When you buy a car, you get fuel efficiency and emissions figures that are taken from strict EU laboratory tests.

But how realistic are they?

Last month it emerged that Volkswagen had installed software in some of its vehicles that would make its diesel engines cleaner when they sensed that the car was in a testing lab.

It meant that the vehicles emitted between 10 and 40 times more pollutants in real world driving conditions than they did in testing.

But motoring organisations commented that many vehicles, even without such software, would give very different results in the lab compared with on the road.

We asked independent testers from Emissions Analytics to put a couple of diesel-powered cars through their paces.

We chose a two litre Volkswagen, because it is the company at the centre of the scandal, and a 1.5 litre Ford Focus, which according to DVLA figures is the second most popular diesel car on Britain's roads today (after the VW Golf).

We are not suggesting that either of these cars is cheating in any way.

The test recreates the way people actually drive around town - often at low speeds and in traffic, but with the odd fast stretch.

The kit measures Nitrogen Oxide, often called NOx - one of the key pollutants from diesel engines. It also checked the fuel efficiency.

Engines have to meet European emissions regulations based on when they were built. The VW Passat that was tested was a slightly older model, so it had to meet the less stringent Euro 5 requirements. The newer Ford Focus had to meet the tougher Euro 6 standards.

Our results

In the tests conducted for the BBC, the VW emitted 0.664g of NOx per km, which is a touch under four times the regulated limit of 0.18g under the Euro 5 rules.

It managed 41.7 miles per gallon in urban testing, which is close to its published urban fuel efficiency of 44.8 mpg.

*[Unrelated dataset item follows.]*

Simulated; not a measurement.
{"series": "Adsorption of ammonia and the methylamines on amorphous Si₂N₂O with 1.7 NH₂, 3.4 OH and 3.4 NH per nm²", "what_changes": "the number of methyl groups", "about": "These values are gathered from the members' own records, and the series may have further members that aren't given here. A pair of members is compared in the methods that have both. The methods disagree on it if two put it in opposite orders, each by more than any stated margin, and it's otherwise too close to tell if one is within that margin. Signs are counted likewise. A percentage is null where the mean size is within the margin. Agreement between methods doesn't show that they're right.", "quantities": [{"quantity": "adsorption energy, in eV", "methods_and_checks": ["Plane-wave PAW DFT, with one adsorbate in a periodic slab's cell. A learned potential proposed the poses, r²SCAN+rVV10 relaxed the best, and the other functionals took its lowest structure, which they relaxed again on metals and left as it was elsewhere, so another form may be lower in them. Each value is for the lowest structure found in which the adsorbate stays whole, counted from the clean slab and the free adsorbate, and is negative for binding. A member that reacted in every start has no such value, and is missing. Reactions weren't searched for and no barrier was calculated, so a member with no remark on a lower product may be only metastable too. Members can also differ in their cell, as each one's coverage shows, and unlike surfaces in their slab's thickness and in how fully they're ended."], "members": [{"member": "NH3", "note": "0.8 per nm²; hydrogen-bonded; counted from a metastable form of the clean slab; its class is unchecked against measurements", "r²SCAN+rVV10": -0.74, "rev-vdW-DF2": -0.73, "RPBE-D3": -0.67, "HSE06-D3": -0.75, "ωB97M-V": -0.62}, {"member": "HNMe2", "note": "0.8 per nm²; hydrogen-bonded; counted from a metastable form of the clean slab; its class is unchecked against measurements", "r²SCAN+rVV10": -0.79, "rev-vdW-DF2": -0.75, "RPBE-D3": -0.74, "HSE06-D3": -0.79, "ωB97M-V": -0.69}, {"member": "NMe3", "note": "0.8 per nm²; hydrogen-bonded; counted from a metastable form of the clean slab; its class is unchecked against measurements", "r²SCAN+rVV10": -0.63, "rev-vdW-DF2": -0.61, "RPBE-D3": -0.62, "HSE06-D3": -0.64, "ωB97M-V": -0.57}], "agreement": {"margin": 0.05, "all methods": {"on_each_member's_sign": {"agree": 3, "disagree": 0}, "on_each_pair's_order": {"agree": 1, "disagree": 0, "too_close_to_tell": 2}}, "rev-vdW-DF2 against r²SCAN+rVV10": {"on_each_member's_sign": {"agree": 3, "disagree": 0}, "on_each_pair's_order": {"agree": 2, "disagree": 0, "too_close_to_tell": 1}, "mean_difference": 0.0233, "mean_absolute_difference_as_percent_of_the_mean_size": 3.2, "mean_absolute_difference_in_changes_between_members_as_percent_of_their_mean_size": 18.8}, "RPBE-D3 against r²SCAN+rVV10": {"on_each_member's_sign": {"agree": 3, "disagree": 0}, "on_each_pair's_order": {"agree": 1, "disagree": 0, "too_close_to_tell": 2}, "mean_difference": 0.0433, "mean_absolute_difference_as_percent_of_the_mean_size": 6.0, "mean_absolute_difference_in_changes_between_members_as_percent_of_their_mean_size": 37.5}, "HSE06-D3 against r²SCAN+rVV10": {"on_each_member's_sign": {"agree": 3, "disagree": 0}, "on_each_pair's_order": {"agree": 2, "disagree": 0, "too_close_to_tell": 1}, "mean_difference": -0.00667, "mean_absolute_difference_as_percent_of_the_mean_size": 0.9, "mean_absolute_difference_in_changes_between_members_as_percent_of_their_mean_size": 6.3}, "ωB97M-V against r²SCAN+rVV10": {"on_each_member's_sign": {"agree": 3, "disagree": 0}, "on_each_pair's_order": {"agree": 1, "disagree": 0, "too_close_to_tell": 2}, "mean_difference": 0.0933, "mean_absolute_difference_as_percent_of_the_mean_size": 13.0, "mean_absolute_difference_in_changes_between_members_as_percent_of_their_mean_size": 37.5}}}]}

The Ford emitted 0.422g of NOx per km, which is more than five times the regulated limit of 0.08g under the Euro 6 rules.

It managed 47 miles per gallon in urban testing - well below its published urban fuel efficiency of 65.7 mpg.

So our cars were four or five times over emissions limits. The cars equipped with so-called defeat devices in America were as much as 40 times over.

But it turns out our results were very much in line with what the testers would have predicted.

"On average cars are polluting four times more than you should expect," says Jane Thomas from Emissions Analytics.

"The older cars are worse, the newer diesel engines are doing better. We've found four out of 60 so far that have met their official figures."

Perfectly flat road

So why the big difference? Cars are not required to pass tests on a real road, but are tested in a lab.

"When you're driving on the road you're having to go up and down hills, you're travelling around corners, you're accelerating hard - all these things burn fuel," says Paul Wilkinson from the CSA automotive testing lab.

"When you're in the lab you're driving down a perfectly flat, smooth road. You don't need any air con on, you don't need any lights or wipers or anything like that. There are no hills and you have to accelerate quite slowly because that's what's in the regulations."

The EU plans to introduce more realistic, real road testing in the next few years, but for now carmakers only have to meet lab test requirements.

VW chose not to respond to our results.

Ford did reply, saying that their emissions tests are "fully in line with regulations".

And the company stressed that the Focus, like all Ford vehicles, "does not have a so-called defeat device".

It also says it supports the plans to introduce real road testing across Europe.